This historical episode is recounted in a comic strip, "Maison du peuple 65", which comes out on Friday. The album tells in the form of a detective story how the majestic headquarters of the Belgian Workers' Party (ancestor of the PS), built by Horta between 1896 and 1898, fell victim to real estate speculation in the midst of the economic boom of the Trente Glorieuses.
"Weakly defended" by the party that occupied it, the subject of developments criticized by the architect himself, the Art Nouveau building with its metal structures and undulating forms typical of the style seemed, from the 60s, to belong to the past.
And a safeguard motion voted on at an international congress of architects in Italy in 1964 - the "Venice Charter" - did not allow the fate of the "People's House" to be reversed.

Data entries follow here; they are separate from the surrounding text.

Crystal record: TaNbV2O10 (Pm)

The starting structure is that of Ta2O5 (Pmmn), with 1/2 of the Ta replaced by V and 1/4 of the Ta replaced by Nb in one ordered arrangement.

How was it computed?
PBE: plane-wave DFT (VASP), gave the structure
HSE03: hybrid DFT (VASP), at the PBE geometry
MACE-MPA-0: machine-learned potential, relaxed for itself

Computing times, on virtual CPUs of a shared server
Method | k-points | One run
PBE (VASP) | 7×7×2 | 5.7 min on 1 CPU
r2SCAN (VASP) | 7×7×2 | 4.5 min on 4 CPUs
HSE03 (VASP) | 4×4×1 | 11 min on 4 CPUs
MACE-MPA-0 | n/a | under 1 s on 1 CPU
One run is the wall time to compute the 14-atom cell from scratch, at fixed geometry with those k-points, plus any analysis of its bands, orbitals and charges, which differs between methods.

Where are the atoms?
The crystal is monoclinic (Pm). Its primitive cell in extended XYZ format, in Å:
14
Lattice="0 4.023 0.0002 -3.7334 0 0 0 0.0495 12.4529" pbc="T T T"
O -1.867 4.022 10.142
O 0 0.076 8.529
O 0 4.033 3.944
O -1.867 0.009 2.277
O 0 1.969 1.717
O -1.867 2.062 4.511
O -1.867 2.03 8.161
O -1.867 0.052 6.424
O 0 4.036 12.25
O 0 2.065 10.511
V 0 3.667 10.506
V -1.867 0.428 8.182
Nb -1.867 0.278 4.534
Ta 0 3.805 1.71

Ta has 6 O at 1.84 to 2.25 Å; Nb has 6 O at 1.78 to 2.27 Å; V has 5 O at 1.60 to 2.02 Å.

What is known of its stability?
At 0 K, MACE-MPA-0 finds no imaginary vibration in a supercell of 56 atoms.

What does the calculation predict?
Band gap (eV): PBE gives 1.52, HSE03 gives 2.63
Formation energy (eV/atom): PBE gives −2.517
Volume per atom (Å³): PBE gives 13.36, MACE-MPA-0 gives 13.60
Bulk modulus (GPa): MACE-MPA-0 gives 113
Harmonic-mean electron mass (m_e): PBE gives 2.249
Harmonic-mean hole mass (m_e): PBE gives 2.69

In PBE the gap is indirect; the valence edge is mainly O p; the conduction edge is mainly V d.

The building was demolished in 1965 and was never rebuilt, although there was initially talk of "reassembling" it in another location, thanks to the numbering of the main stones and ironwork pieces.
It was replaced a few years later by a 26-storey concrete skyscraper in the historic Sablon district.
With a fictional plot in a very real setting and context, the comic strip, written by historian Patrick Weber and cartoonist Baudouin Deville, echoes the regrets that Belgians may express in the face of "Bruxellisation", a term describing the upheaval of the urban landscape at that time.
Against the backdrop of the inertia of the political power, which "was not aware of the value" of the People's House, underlines Baudouin Deville.
"No one prevented us from destroying an incredible architectural achievement," adds Nicolas Anspach, head of the eponymous publishing house.
Today, the work of Victor Horta, four of whose major residences in Brussels are listed as UNESCO world heritage sites, is one of the major tourist attractions of the Belgian capital.
The album is the sixth in a series initiated in 2018 by Anspach and which aims to be a visual fresco of the history of Belgium, focusing on a few key places and dates.
The title is always accompanied by the last two digits of a year, since the first issue, "Sourire 58", which celebrated the Universal Expo and the Atomium, another symbol of Brussels, against the backdrop of a spy affair.
Common to each episode: a red-haired heroine, Kathleen, who became an investigative journalist after having been a hostess at the 1958 Expo, and who, like Tintin, never ages.
"Taking history as fertile ground for invention is nothing new," notes Patrick Weber. "The idea is to revisit the common memory, to resurrect parts of Brussels that may have disappeared from the landscape but are still present in people's minds."